Idealized Simulations of the Marine Atmospheric Boundary Layer Response to Varying Coastal Land Surface Properties

Land surface properties are widely known to influence weather in coastal environments, primarily through their effects on surface drag, albedo, and the partitioning between surface latent and sensible heat fluxes. Although the local impacts of varying land surface properties on the overlying atmosphere have been studied extensively, considerably less research has explored how the land surface influences weather in the adjacent offshore environment. In this study, we conduct a set of idealized, cloud-resolving simulations with the Navy’s Coupled Ocean Atmospheric Prediction System (COAMPS) for a domain bisected by a north-south oriented coastline.

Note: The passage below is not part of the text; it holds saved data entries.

The (051) face of barium magnesium oxide (BaMg<sub>2</sub>O<sub>3</sub>) [Immm, no. 71] (from the bulk band edges) was studied in ML-HSE, where its IP equals 4.84 eV.
Within ML-r²SCAN, the (10-11) face of scandium zinc arsenide (ScZn<sub>3</sub>As<sub>3</sub>) [P6<sub>3</sub>mc, no. 186] (from the bulk band edges) is found to have an IP of 4.32 eV.
Within ML-HSE, the (111) face of calcium magnesium fluoride (Ca<sub>2</sub>MgF<sub>6</sub>) [P4<sub>2</sub>/mnm, no. 136] (from the bulk band edges) is found to have an IP of 9.91 eV.
The (101) surface of Ga5P3Se3 [Pmm2] (from the bulk band edges) was studied in ML-HSE, where its IP equals 5.64 eV.
Within ML-r²SCAN, the (20-1) face of potassium thallium uranium oxide (KTl<sub>3</sub>UO<sub>5</sub>) [Cm, no. 8] (from the bulk band edges) is found to have an IP of 4.62 eV.
The (110) face of ZnCdSeS [Pmn2<sub>1</sub>, no. 31] (from the bulk band edges) was studied in ML-r²SCAN, where its IP equals 6.02 eV.
Within ML-r²SCAN, the (001) face of AlLiSb<sub>2</sub>O<sub>7</sub> [C2, no. 5] (from the bulk band edges) is found to have an IP of 8.19 eV.
Within ML-r2SCAN+U, the (010) face of K<sub>2</sub>Al(SO<sub>4</sub>)<sub>2</sub>·6H<sub>2</sub>O [P2<sub>1</sub>/c, no. 14] (from the bulk band edges) is found to have an IP of 6.66 eV.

We vary latitude, coastal soil moisture, and the large-scale atmospheric winds among these simulations in order to understand how properties of the marine atmospheric boundary layer respond to these changes at different distances away from the coast. We find that at low latitudes, sea breeze circulations extend up to 200 km offshore and result in a 10-15% reduction in the height of the marine atmospheric boundary layer. Decreasing soil moisture expectedly strengthens the diurnal sea breeze circulation by increasing land-sea temperature contrasts, but does not noticeably change the diurnal evolution of the boundary layer height offshore. At higher latitudes, the Coriolis force increasingly limits the offshore extent of land surface influences unless there is significant synoptic-scale flow to transport land-modified air masses offshore. We discuss the implications of these results in terms of how the land surface impacts mesoscale atmospheric predictability in the littoral environment under different flow regimes.